Michigan and Kansas have the shortest benches in the NCAA tournament. Both coaches give just 22% of available minutes to their backups. Naadir Tharpe and Perry Ellis are Self’s primary reserves. Tharpe is a 5-foot-11 guard that can distribute the ball but shoots more threes than twos and struggles to finish inside the arc (37%). Ellis, a freshman, is a former McDonald’s All-American and the 6-foot-8, 225 pound forward is a capable and athletic rebounder.
Given both teams’ preferences to utilize a short bench, fouls could prove critical. Mitch McGary or Jeff Withey getting into foul trouble for either squad could be a major setback and set the tone for the game. Both teams generally do a good of avoiding fouls but Kansas is the much better team at getting to the charity stripe; averaging 40 free throw attempts per 100 field goal attempts.
The other South matchup
No. 3 seeded Florida and No. 15 seeded Florida Gulf Coast will be facing off in the other South regional semifinal after Michigan and Kansas on Friday evening.
Florida has cruised through most of the season and is ranked 1st in Ken Pomeroy’s rankings. The Gators attempt a lot of threes (40% 3PA/FGA) but are a great shooting team and a great defensive team. Pundits point to the fact that the Gators haven’t won many (any) close games but that also means they have won 28 games with relative ease.
Florida Gulf Coast is ranked 97th or worse offensively and defensively by Ken Pomeroy but “Dunk City” has wowed fans across the country with alley-oop after alley-oop and will enter the Sweet 16 with little pressure and bundles of confidence.

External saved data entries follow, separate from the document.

Calculated properties

layer-ordered wurtzite ZnO with Mg on 50% of cation sites, all in every second (0001) cation layer, no applied stress or strain, modeled with a Zn₂₄Mg₂₄O₄₈ cell / PBEsol (remark: not checked against measurements) / static permittivity perpendicular to c (at fixed strain): 7.59 / static permittivity along c (at fixed strain): 8.17
low-density amorphous InGaZnO₄ (5.24 g/cm³), Zn atom (bonded to 3 O; to 4 O without the defect; 3.34 Å from the defect) at an O vacancy holding one H (charge +1; as H on metal; the missing O was bonded to 1 In and 2 Zn; nearest metals In at 1.9 Å, Zn at 2.2 Å, Zn at 2.3 Å, Zn at 3.3 Å and In at 4.1 Å) / HSE06 on r2SCAN geometries (remark: such values missed their lab check; a learned potential made the glass; includes a lasting rearrangement of the glass) / quadrupole coupling C_Q of ⁶⁷Zn: 50.0 MHz
SiF4 adsorbed on bare monoclinic ZrO2(-111), coverage 0.75 per nm², reacted: split into SiF3 (on O and Zr) and F (on Zr), 1 Si-F bond opened / r2SCAN+rVV10 (remark: not checked against measurements; other products may be lower) / reactive adsorption energy from the gas (negative if exothermic): -2.36 eV
the aqueous cleavage of the Sc-O bond of Sc(OH)F(H2O)-OSc(OH)2(H2O) (a cluster model of Sc2O3) by acid hydrolysis with H3O⁺, 3 further explicit waters, etchant at 1 mol/L, hydrolysis / ωB97M-V/SMD//B3LYP-D4 (remark: this method missed its lab check; includes the metal's uptake of water; the metal may hold too few waters; forms with a further bridge, which can be much lower, were left out) / electronic energy of the reactant complex relative to the separated reactants: -202.6 kJ/mol / electronic energy of the transition state relative to the separated reactants (Sc-O breaks): -152.0 kJ/mol / electronic energy of the product complex relative to the separated reactants: -154.1 kJ/mol
Ni(CO)⁻ + PH₃⁺ ion-pair channel of gas-phase Ni(CO)(PH₃) under electron impact / r2SCAN-D4//ωB97X-D3(BJ) (remark: not checked against measurements) / thermochemical threshold energy at 0 K: 10.54 eV
gas-phase reaction SiH3(NiPr2) + HF → SiH2F(NiPr2) + H2 / r2SCAN-D4//PBE0-D3(BJ) (remark: not checked against measurements; the barrier from the reactants' complex may be much higher) / activation enthalpy at 298 K (one step, from separated reactants): 81.1 kJ/mol
gas-phase reaction Pb(NEt2)2 → PbH(NEt2) + EtN=CHMe / ωB97M-V//PBE0-D3(BJ) (remark: not checked against measurements) / reaction enthalpy at 298 K: 78.0 kJ/mol / Gibbs energy of reaction at 298 K and 1 bar: 21 kJ/mol / Gibbs energy of reaction at 500 K and 1 bar: -21 kJ/mol / Gibbs energy of reaction at 700 K and 1 bar: -63 kJ/mol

While a fun and gun shoot out between Michigan and Florida Gulf Coast would be fun to watch, an every possession counts battle with Florida is more likely. The Gators have a handful of weapons including big man Patric Young (6-9, 249 lbs) down low, 6-foot-10 sharpshooter Erik Murphy and dynamic guards in Kenny Boynton and Mike Rosario.
In many ways, the Gators are a team built similar to Michigan. They love to shoot the three, play at a Big Ten-style pace, don’t foul much, crash the glass or get to the free throw line.